Research & funding

My research interests all broadly fall within the remit of variationist linguistics and variation studies, including their interfaces with typology, geolinguistics, and psycholinguistics. I view linguistic variation as a window into the hidden structure of human language and the nature of linguistic knowledge, and I am ultimately interested in what fuels linguistic variation in synchrony and diachrony.

Research interests

  • variation studies (synchronic & diachronic)
  • probabilistic grammar
  • language complexity
  • geolinguistics, dialectology, and dialect typology
  • varieties of English world-wide
  • methods: probabilistic modeling, aggregate analysis techniques, corpus-based dialectometry

Current funded projects

  • Exploring probabilistic grammar(s) in varieties of English around the world
    PI -- funded by a Type II Odysseus grant awarded by the Research Foundation Flanders (FWO) (grant # G.0C59.13N, budget: €856,260)
The project is situated at the crossroads of research on English as a World Language, usage-based theoretical linguistics, variationist linguistics, and cognitive sociolinguistics. It specifically marries the spirit of the Probabilistic Grammar framework (which posits that grammatical knowledge is experience-based and partially probabilistic) to research along the lines of the "English World-Wide" paradigm (which is concerned with the dialectology and sociolinguistics of post-colonial English-speaking communities around the world). The overarching objective is to understand the lectal plasticity of probabilistic knowledge of English grammar, on the part of language users with diverse regional and cultural backgrounds.
  • Nephological Semantics: using token clouds for meaning detection in variationist linguistics
    Co-PI with Dirk Geeraerts, Stefania Marzo & Dirk Speelman
    Funded by a C1 grant awarded by the KU Leuven Research Council (grant # 3H150305, budget: €1,271,200)
The increasing importance of corpus data in linguistics creates a need for appropriate methods for retrieving semantic information from corpora.
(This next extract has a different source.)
When rhombohedral AlIn3PAs3 (R3m) is calculated with DFT (LDA) (remark: doubtful: the gap is so narrow that the bands may be inverted), the electron effective mass m* is 0.03 mₑ.
When tetragonal TiCa2SiO6 (P4/mmm) (uniaxial strain ε = +1% along [110]) is calculated with DFT-PBE, the electron effective mass m* is 0.55 mₑ.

In the project proposed here, existing computational methods of distributional corpus semantics are further developed in the form of a meaning detection approach based on token clouds, i.e. clusters of distributionally similar attestations of words or expressions in a multidimensional vector space. The first phase of the project has a methodological orientation, focusing on the finetuning of such a 'nephological' method for detecting linguistic meanings in corpus data. In the second phase of the project, the method is put to use in two descriptive research lines: lectometrical research into the relationship between language varieties, and variationist grammar research.
project website

  • North and South, bottom to top: using big data to model syntactic variation in Belgian and Netherlandic Dutch
    Co-PI with Dirk Speelman, Stefan Grondelaers, and Antal van den Bosch
  • Funded by a "Letteren, Nijmegen en Leuven" (LN&L) grant (budget: approx. €100,000)
While Belgians and Dutchmen are well aware that they use different words, and that their pronunciation diverges, they are mostly oblivious to the fact that there are also grammatical discrepancies between Belgian and Netherlandic Dutch. Few Belgians, for instance, will realize that the preposition voor in Jan maakte (voor) haar een boterham is optional for them, whereas it is indispensable for almost all the Dutch. How come there are such outspoken syntactic differences between two varieties (in a comparatively small language area) which did not begin to diverge before the 16th century? And where do these differences come from? In order to answer these questions, we draw on large subtitle and newspaper corpora, and marshal machine translation, machine learning, and automated semantic classification technologies to access the syntactic motor, or motors, of Dutch.